# Desktop Sessions

> Source: https://parallelworks.com/docs/run/sessions/desktops

# Desktop Sessions

A **Desktop session** runs a graphical (VNC) desktop on a compute resource and streams it to your browser — useful for GUI applications, visualization tools, and file management. The desktop runs on the resource itself, so your data and processes stay on the cluster.

Need a code editor instead? See [VS Code Sessions](/docs/run/sessions/vscode).

:::info The resource must be running
A resource (a compute cluster or your user workspace) must be **running** before you can launch a desktop session on it.
:::

## Launch a desktop

### From a cluster (Quick Launch)

1. Open your cluster and find the **Quick Launch** panel (_Open this cluster in your browser_).
2. On the **Remote Desktop** card, click **Launch**.
3. Click **Launch** to confirm.

### From the Sessions page

1. Go to **Sessions** and click **New Session**.
2. Choose **Desktop** as the session type.
3. Pick the **Target** resource (a compute cluster or your user workspace).
4. Click **Launch**.

Once the session is running, the desktop appears in an embedded viewer on the session page. Use **Open in new tab** for a full-screen desktop.

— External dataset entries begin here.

Relaxed point defects in Sc4O4Se3 (Amm2)

Each is one defect in a periodic cell, named by the atoms that it adds and removes. Nearby atoms may have rearranged, and its site needn't be the most stable one. Unless it was free, the lattice is the bulk crystal's, which may come from another functional.

Ca in place of one Sc atom (CaO20Sc19Se15, charge -1), loosely relaxed in r2SCAN:
55
Lattice="-8.048 -1.7899 5.8334 -8.048 -1.7899 -5.8334 0 -8.9493 5.8334" pbc="T T T"
Sc -8.053 -1.797 -5.77
Se -8.041 -3.615 -3.588
Sc -10.005 -5.366 -1.834
Sc -6.103 -1.778 -1.843
O -4.024 -1.788 -1.144
O -8.065 -8.945 -0.931
O -8.035 -5.391 -0.926
O -8.022 -1.784 -0.935
O -14.209 -3.583 -0.794
O -9.938 -3.578 -0.79
O -10.019 -7.16 -0.737
O -6.059 -3.578 -0.75
Sc -4.025 -3.58 -0.034
Sc -8.046 -7.169 0.089
Ca -12.074 -3.585 0.082
Sc -8.041 -3.585 0.064
Se -13.266 -8.955 1.947
Se -10.847 -8.953 1.944
Se -5.227 -5.336 1.945
Se -5.252 -1.779 1.946
Se -2.82 -1.776 1.943
Se -5.253 -8.858 2.019
Se -13.295 -5.4 1.997
Se -10.855 -5.407 2.005
Se -2.805 -5.35 1.951
Se -8.065 -8.992 2.277
Se -8.038 -5.413 2.267
Se -8.051 -1.842 2.251
Sc -14.136 -10.736 4
Sc -10.007 -10.739 3.997
Sc -14.161 -7.168 3.999
Sc -9.981 -7.168 4.001
Sc -6.116 -7.148 3.998
Sc -1.939 -7.149 3.999
Sc -9.991 -3.583 3.987
Sc -6.093 -3.583 3.999
O -12.071 -10.623 4.61
O -4.026 -3.7 4.6
O -12.067 -7.164 4.693
O -4.027 -7.15 4.694
O -8.048 -7.166 4.916
O -8.073 -3.603 4.902
O -14.125 -8.949 5.103
O -10.009 -8.949 5.1
O -6.062 -8.938 5.096
O -1.989 -8.949 5.083
O -10.033 -5.374 5.094
O -6.088 -5.375 5.105
Sc -12.07 -8.951 5.782
Sc -4.022 -8.94 5.799
Sc -4.026 -5.358 5.781
Sc -8.043 -8.96 5.92
Sc -8.057 -5.372 5.925
Se -10.865 -10.658 7.859
Se -8.026 -7.204 8.104

Ca in place of one Sc atom (CaO20Sc19Se15, charge +1), relaxed in r2SCAN:
55
Lattice="-8.048 -1.7899 5.8334 -8.048 -1.7899 -5.8334 0 -8.9493 5.8334" pbc="T T T"
Se -8.011 -3.578 -3.7
Sc -10.096 -5.356 -1.755
Sc -6.037 -1.803 -1.774
O -8.057 -8.938 -1.022
O -8.07 -5.38 -1.035
O -4.051 -1.781 -1.049
O -14.195 -3.61 -0.779
O -9.971 -3.549 -0.766
O -10.042 -7.172 -0.696
O -6.044 -3.61 -0.711
Sc -8.048 -7.147 0.005
Sc -8.051 -3.576 -0.008
Sc -4.029 -3.583 0.044
Sc -12.07 -7.153 0.051
Ca -12.089 -3.575 0.184
Se -13.315 -8.984 2.011
Se -10.769 -8.934 2.009
Se -5.584 -8.914 2.019
Se -10.541 -5.387 2.02
Se -5.003 -5.385 2.033
Se -2.402 -5.339 1.986
Se -5.515 -1.805 1.979
Se -2.94 -1.799 2.014
Se -8.256 -8.925 2.111
Se -13.182 -5.431 2.083
Se -7.605 -5.35 2.107
Sc -10.072 -10.75 4.033
Sc -14.114 -7.164 4.033
Sc -14.085 -10.746 4.063
Sc -10.059 -7.169 4.071
Sc -2.012 -7.162 4.082
Sc -6.056 -7.129 4.073
Sc -10.077 -3.555 4.05
Sc -6.034 -3.61 4.053
O -12.091 -10.636 4.684
O -4.027 -3.696 4.712
O -8.002 -10.728 4.801
O -12.055 -7.164 4.774
O -4.037 -7.152 4.797
O -8.078 -7.148 4.815
O -8.09 -3.599 4.783
O -10.033 -8.976 5.125
O -14.112 -8.92 5.122
O -6.057 -8.924 5.12
O -10.075 -5.344 5.118
O -2.019 -8.95 5.155
O -6.078 -5.371 5.172
Sc -12.078 -8.959 5.837
Sc -8.056 -8.959 5.84
Sc -8.05 -1.807 5.825
Sc -4.048 -8.939 5.895
Sc -8.084 -5.348 5.855
Se -8.422 -10.761 7.949
Se -11.035 -10.627 7.928
Se -7.769 -7.192 7.936

Ca in place of one Sc atom (CaO20Sc19Se15, atomic moments summing to 0.7 μB), loosely relaxed in r2SCAN:
55
Lattice="-8.048 -1.7899 5.8334 -8.048 -1.7899 -5.8334 0 -8.9493 5.8334" pbc="T T T"
Se -8.242 -3.571 -3.677
Sc -10.062 -5.359 -1.79
Sc -6.07 -1.794 -1.813
O -4.052 -1.794 -1.115
O -8.067 -8.94 -0.994
O -8.048 -5.388 -1.009
O -8.003 -1.788 -0.994
O -14.201 -3.594 -0.801
O -9.96 -3.577 -0.76
O -6.047 -3.614 -0.75
O -10.029 -7.159 -0.723
Sc -8.051 -7.157 0.037
Sc -8.034 -3.591 0.018
Sc -4.027 -3.591 -0.017
Sc -0.007 -0.016 0.009
Ca -12.093 -3.587 0.145
Se -5.541 -1.817 1.948
Se -13.137 -8.988 1.978
Se -10.674 -8.994 1.969
Se -5.376 -8.895 2.018
Se -13.394 -5.444 2.022
Se -10.835 -5.444 2.027
Se -5.011 -5.363 1.981
Se -2.495 -5.357 1.965
Se -3.03 -1.819 1.981
Se -8.013 -8.944 2.172
Se -7.869 -5.345 2.175
Sc -10.038 -10.772 4.021
Sc -14.103 -10.742 4.027
Sc -14.13 -7.2 4.015
Sc -10.028 -7.184 4.036
Sc -1.977 -7.172 4.037
Sc -6.089 -7.144 4.014
Sc -10.03 -3.586 3.992
Sc -6.05 -3.615 4.026
O -12.076 -10.643 4.649
O -12.051 -7.183 4.726
O -4.015 -7.16 4.731
O -4.032 -3.701 4.665
O -8.074 -7.158 4.845
O -8.063 -3.605 4.813
O -10.016 -8.98 5.105
O -2.007 -8.978 5.102
O -14.111 -8.944 5.122
O -6.057 -8.92 5.095
O -10.054 -5.353 5.09
O -6.075 -5.395 5.125
Sc -12.065 -8.972 5.817
Sc -4.032 -8.949 5.829
Sc -4.017 -5.377 5.831
Sc -8.039 -8.955 5.871
Sc -8.07 -5.362 5.87
Se -10.943 -10.657 7.882
Se -8.294 -10.72 7.991
Se -7.754 -7.129 7.997

One interstitial Sc atom (O20Sc21Se15, charge +2, atomic moments summing to 0.7 μB), loosely relaxed in r2SCAN:
56
Lattice="-8.048 -1.7899 5.8334 -8.048 -1.7899 -5.8334 0 -8.9493 5.8334" pbc="T T T"
Sc -8.181 -1.837 -5.684
Se -8.115 -3.574 -3.506
Sc -6.041 -1.833 -1.869
Sc -9.958 -5.3 -1.837
O -12.097 -5.249 -1.192
O -4.011 -1.847 -1.243
O -8.028 -5.381 -0.899
O -8.25 -8.931 -0.77
O -10.071 -7.07 -0.805
O -6.011 -3.667 -0.813
O -7.842 -1.816 -0.76
O -9.937 -3.556 -0.692
O -14.219 -3.532 -0.706
Sc -3.992 -3.679 -0.157
Sc -12.074 -3.586 0.041
Sc -8.148 -7.102 0.158
Sc -7.919 -3.654 0.162
Se -10.745 -8.818 1.796
Se -5.339 -1.917 1.786
Se -2.794 -1.939 1.779
Se -5.22 -8.96 1.934
Se -13.341 -5.369 1.911
Se -10.923 -5.386 1.919
Se -5.235 -5.362 1.916
Se -2.811 -5.362 1.912
Se -8.08 -5.377 2.312
Se -8.028 -8.995 2.361
Sc -12.065 -10.739 2.821
Sc -6.12 -7.116 3.933
Sc -9.976 -3.628 3.929
Sc -14.156 -7.248 3.998
Sc -9.923 -7.234 4.01
Sc -2.003 -7.122 3.961
Sc -6.169 -3.511 4.008
Sc -14.569 -10.752 4.106
Sc -9.595 -10.746 4.149
O -12.043 -7.287 4.642
O -4.029 -7.103 4.589
O -12.026 -10.75 4.749
O -7.995 -7.156 4.941
O -8.094 -3.587 4.943
O -2.023 -8.977 5.005
O -6.018 -8.923 4.999
O -10.01 -5.427 5.028
O -6.08 -5.313 5.023
O -14.18 -9.009 5.118
O -9.912 -8.986 5.147
Sc -4.021 -8.947 5.551
Sc -4.045 -5.272 5.675
Sc -12.055 -8.959 5.87
Sc -8.042 -5.371 5.909
Sc -7.908 -8.902 5.984
Se -5.248 -7.006 7.595
Se -10.858 -10.733 7.781
Se -8.061 -10.7 8.2
Se -8.022 -7.171 8.153

O in place of one Sc atom (O21Sc19Se15, charge -4, atomic moments summing to 0.7 μB), relaxed in r2SCAN:
55
Lattice="-8.048 -1.7899 5.8334 -8.048 -1.7899 -5.8334 0 -8.9493 5.8334" pbc="T T T"
Se -7.468 -3.622 -3.694
Sc -10.802 -4.759 -1.96
Sc -5.95 -1.825 -1.791
O -7.841 -5.426 -0.995
O -3.992 -1.803 -1.006
O -9.799 -3.479 -0.869
O -5.925 -3.618 -0.72
O -9.942 -7.407 -0.508
O -14.282 -3.693 -0.396
Sc -7.957 -7.224 -0.079
Sc -7.963 -3.628 -0.054
Sc -3.955 -3.575 0.093
Sc -0.106 -0.035 0.059
Sc -11.924 -7.273 0.249
Se -2.367 -1.524 1.66
Se -6.297 -1.855 1.821
Se -5.982 -8.89 2.04
Se -10.392 -5.359 2.001
Se -8.527 -8.944 2.127
Se -13.039 -5.445 2.132
Se -7.719 -5.427 2.093
Se -5.218 -5.319 2.072
Se -2.609 -5.138 2.1
Se -11.039 -8.929 2.184
O -4.421 -1.979 3.676
Sc -1.921 -7.108 4.017
Sc -10.063 -3.551 4.008
Sc -9.981 -10.636 4.116
Sc -13.991 -7.227 4.084
Sc -9.97 -7.172 4.087
Sc -5.992 -7.069 4.125
Sc -13.683 -11.122 4.265
Sc -5.815 -3.437 4.264
O -15.991 -10.825 4.727
O -7.892 -10.692 4.773
O -11.863 -10.476 4.817
O -7.979 -7.167 4.831
O -8.131 -3.567 4.76
O -11.964 -7.151 4.858
O -4.035 -7.123 4.861
O -4.001 -4.031 4.895
O -2.047 -8.869 5.03
O -5.939 -8.929 5.091
O -10.03 -5.382 5.097
O -13.958 -8.983 5.172
O -9.897 -8.884 5.269
O -6.113 -5.366 5.267
Sc -7.886 -8.991 5.926
Sc -3.989 -8.92 5.883
Sc -8.045 -5.311 5.853
Sc -12.002 -8.917 5.969
Se -8.912 -10.828 7.805
Se -5.552 -7.402 7.914
Se -11.374 -10.641 8.015
Se -8.104 -7.152 7.951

## Desktop sessions vs. interactive sessions

There are two ways to get a graphical desktop on a resource, and which one to use depends on **where** the desktop should run:

- **On a controller (head node) or user workspace → use a Desktop session.** Desktop sessions launch directly through the ACTIVATE agent, which is more reliable and more general than the workflow-based approach. This is the preferred way to get a desktop on a controller.
- **On a compute node → use an [interactive session](/docs/run/sessions/interactive-sessions).** Interactive sessions submit a job through the scheduler to allocate a compute node, and remain the right tool for running a desktop — or an application like MATLAB or RStudio — on compute nodes.

In short: prefer **Desktop sessions** on the controller or workspace, and use **interactive sessions** when you need the desktop on a compute node.

:::note
Running a Desktop session directly on a **compute node** isn't available yet — it's planned for a future release. Until then, use an interactive session for compute-node desktops.